COMPARISION OF THE TYPE OF TEST SCORES: TABLE 5.11 PG. 115 ADVANTAGES AND DISADVANTAGES
Norms
Are statistical or tabular data that summarizes the test scores of specific groups of test takers.
-these norming groups should include those with which the users of the test will ordinarily wish to compare the individuals who take the tests.
-in the test manual, (1) authors should describe who is in the norming group
-and (2) explain the different types of converted scores included in tables.
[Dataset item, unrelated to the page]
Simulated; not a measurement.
{"property": "formation energy and charge levels of a defect in a 2D semiconductor or insulator", "host": "monolayer MoTe₂ (2H)", "formula": "MoTe2", "defect": "an adatom of Cu", "symbol": "Cu_ad", "series": ["Adatoms on monolayer MoTe₂, with what is put in changing", "Monolayers with Cu as an adatom, with the host changing"], "method": "Plane-wave PAW DFT in our DFT code, on a free-standing monolayer that repeats only in its plane, with no symmetry and no vibrations. r²SCAN+rVV10 made 111 rough relaxations in a cell of 36 sites at one k-point, from different sites, remade bonds, random moves and net spins, and from the lowest neutral shapes among 120 relaxations in the learned potential PET-MAD and in another. r²SCAN+rVV10 relaxed the lowest few at each charge in the main cell of 108 sites at Γ, and HSE06, which has no dispersion here, relaxed the lowest few of those, and each charge's shape at the next. r²SCAN+rVV10 also tried HSE06's lowest. rev-vdW-DF2 relaxed only r²SCAN+rVV10's lowest, or failing that HSE06's. Each of these three functionals has its own lattice, which is held. Forces were brought under 0.025 eV/Å. The charges from −2 to +2 were tried. The screened hybrid is a single point on HSE06's structure. It is r²SCAN with a share of exact exchange that follows the sheet's calculated screening, from 5% at short range to 100% at long range. Spin–orbit coupling is only in the values that name it, which are single points with any moment along the normal. Each listed charge's lowest state in the main cell was tested by our DFT code's search for lower electronic states. A charged cell is corrected to a lone defect by our own form of the dielectric-slab correction (after Komsa and others, Phys. Rev. X 4, 031044), with r²SCAN+rVV10's static polarisabilities and the far atoms' potentials.", "lab_check_and_known_error": "This kind missed its lab check for levels, sites and ionisation energies, and passed it for the type of doping. The levels were measured by tunnelling in Mo and W dichalcogenides on substrates, while these sheets are free, and are themselves uncertain by 0.1 to 0.35 eV. With spin–orbit shifts added, HSE06's one-electron levels missed 21 measured depths by 0.30 eV on average (14% of the gap, against a mark of 10%), mostly by being shallower, and ordered 87% of clearly different pairs rightly. Its charge transition levels missed 12 by 0.29 eV (15%), the screened hybrid's by 0.27 (14%), and both ordered only 55% rightly. HSE06 had the measured type of doping in 24 of 26 cases, and the site, shape or spin in 10 of 14, some of them measured on thicker crystals, and two hosts' ionisation energies missed by 3% on average. Before doubtful measurements were set aside those were 25 of 29, 10 of 15 and, for three hosts, 6%. No formation energy was checked against a measurement. In r²SCAN+rVV10, and mostly in Mo and W dichalcogenides, a cell about twice as large moved formation energies and levels by 0.02 eV on average (under 1% of the mean energy or gap), though a shallow carrier's can move by 0.2. In that functional VASP repeated 49 formation energies to 0.02 eV on average (0.7% of their mean size), and 99 levels to under 0.01 eV (0.3% of the gap). In 59 cases from across this kind, a search with three times the starts found an HSE06 state that was over 0.1 eV lower (4% of a typical gap) at 10 of 195 charges, by up to 0.85 eV, though at none in a Mo or W dichalcogenide.", "definitions": "A defect counts as named while its guests stay near their sites and no other atom leaves its own by most of a bond. Other defects of the same atoms, such as swaps, weren't searched in full. Charge transition levels are thermodynamic, between the lowest shapes and spins found at each charge, and include the weakly screened energy of charging a sheet in vacuum. Of the band gaps, only the screened hybrid's and G₀W₀'s have that energy too, so a level just beyond another method's edge (a negative depth) can be inside a free sheet's gap. The screened hybrid's depths can be a few tenths of an eV too large, as its gap is mostly wider than G₀W₀'s and lacks spin–orbit coupling. A substrate or a dielectric would narrow the gap, and make donors and acceptors shallower. A carrier spreads over the cell if its mean weight on the outer half of the atoms is over 60% of that on all. A charge that is only such a carrier isn't counted, and a method that doesn't hold a charge has no value for its levels. A defect that is positive at mid-gap acts as a donor, and one that is negative as an acceptor, while a neutral one may still be a deep trap. There two charges are given where a level lies within 0.1 eV, and a neutral defect's spread carrier counts as given up. The screening length is 2π times the in-plane polarisability. One-electron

SEE QUESTIONS 1-5 BOTTOM OF PAGE 114
1. IS KEY; Does the norming group include the type of person with whom the test taker should be compared? Size of norming group, summary information about gender and cultural aspects, date and description of norming method.
Conversion Tables
Presents every possible raw score and derived score for a given norm group including individual, gender, cultural, and age/grade specific. These can be presented for different scores/subscores on a given test or multiple tests. TABLE 5.12 page 116.
Profiles
Example SASSI-3, results where plotted on a T-score profile sheet by circling the raw score value under each scale and then connecting the dots/values. Profiles present an aid in interpretation by providing visual results. Profiles can represent the scores on a single battery or on several tests. See Figure 5.5 pg. 117 for individual profile of COPS system inventory.
Remember:
Patterns in the shape of the profile are important such as all high scores and low scores as well as combinations provide interpretative meaning which can be referenced in a manual.
remember SEM in evaluating each score in a profile
remember scores represent a snapshot in time
remember small differences should not be over interpreted.
Drummond, R. J. (2000). Appraisal procedures for counselors and helping professionals (5th ed.). Upper Saddle River, NJ: Prentice-Hall.